### What you will do
Restate word for word the lines of the entries below, starting with the line that holds "of -2.7 GPa." and ending with the line that holds "A: The volume is 26 Å^3/atom.", and no others.

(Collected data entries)

At the mBJ level, CuBS₂ (space group No. 4) (+1.5% uniaxial strain along [001], other dimensions held) shows a theoretical smallest direct gap of 1.532 eV. When CuBS2 (I-42d) is measured, the optical gap is 3.61 eV (at an unstated temperature, by diffuse reflectance, on a powder).
At the BEEF-vdW level, manganese mononitride (space group No. 139) shows a net magnetic moment of 0.0 μB per atom.
According to WC, Sn₂BiScSe₂S₃ (space group No. 8) has a theoretical band gap of 0.6 eV.
According to r2SCAN+D3(BJ), BeLi₂F₄ (space group No. 121) has a hole mass (harmonic mean over directions) of 2.031 m_e.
Simulation summary

Calculations on Ag4Au4Ga2Sb (space group C2/m) with LDA (remark: doubtful: the cell and its end members may not have kept one structure) yield an alloy formation enthalpy from the C2/m parent compounds Au8Ga2Sb and Ag8Ga2Sb of -28.81 meV per atom.
With PBEsol, we obtain for Ag7AuGa2Sb (space group Cm) (remark: doubtful) an alloy formation enthalpy from the C2/m parent compounds Au8Ga2Sb and Ag8Ga2Sb of -10.98 meV per atom.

r2SCAN predicts that Ir$_{2}$RhTi in P4/mmm has a cell volume per atom of 14.2 Å^3/atom.
r2SCAN predicts that Rh$_{2}$NiCaB in P4/mmm has a plasma frequency of 3.69 eV, a √⟨v_F²⟩ of 3.73 ×10⁵ m/s, a figure of merit ρ$_{0λ}$ of 15.3 ×10⁻¹⁶ Ω m², a lowest free-carrier plasma energy of 3.33 eV, a highest plasma frequency ω$_{p}$ in any direction of 3.86 eV and a resistivity–mean free path product along the best axis of 14.1 ×10⁻¹⁶ Ω m².
r2SCAN gives ZnZr$_{3}$ in Pm-3n a mean net atomic charge of Zr from Bader analysis of 0.50 e and a mean net atomic charge of Zn from Bader analysis of -1.50 e.
r²SCAN+rVV10 gives C$_{6}$H$_{18}$I$_{4}$N$_{2}$Pb in P2$_{1}$/c an elastic stiffness C46 of -2.7 GPa.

Calculated properties

Q: What does rev-vdW-DF2 give for trigonal CdSiAsCl (space group P3m1)?
A: The volume is 26 Å^3/atom.

Task: estimate the PBE result for trigonal AlScO3 (space group P3m1).
Answer: volume 12 Å^3/atom
When AlScO3 (Pnma) is measured, the volume is 9.30 Å³/atom (293 K, diffraction).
Calculated properties

SrLaO2(O2) (Cm); r²SCAN+rVV10; calculated band gap E_g: 0.23 eV
Hf5Zn3 (P4/mmm); r²SCAN+rVV10; density ρ: 12.00 g cm⁻³; signed distance to the hull of all other phases (positive above): 2 meV per atom; cohesive energy E_c: 5.02 eV/atom; density of states at the Fermi level: 0.57 per eV per atom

### Response area
r²SCAN+rVV10 gives C$_{6}$H$_{18}$I$_{4}$N$_{2}$Pb in P2$_{1}$/c an elastic stiffness C46 of -2.7 GPa.

Calculated properties

Q: What does rev-vdW-DF2 give for trigonal CdSiAsCl (space group P3m1)?
A: The volume is 26 Å^3/atom.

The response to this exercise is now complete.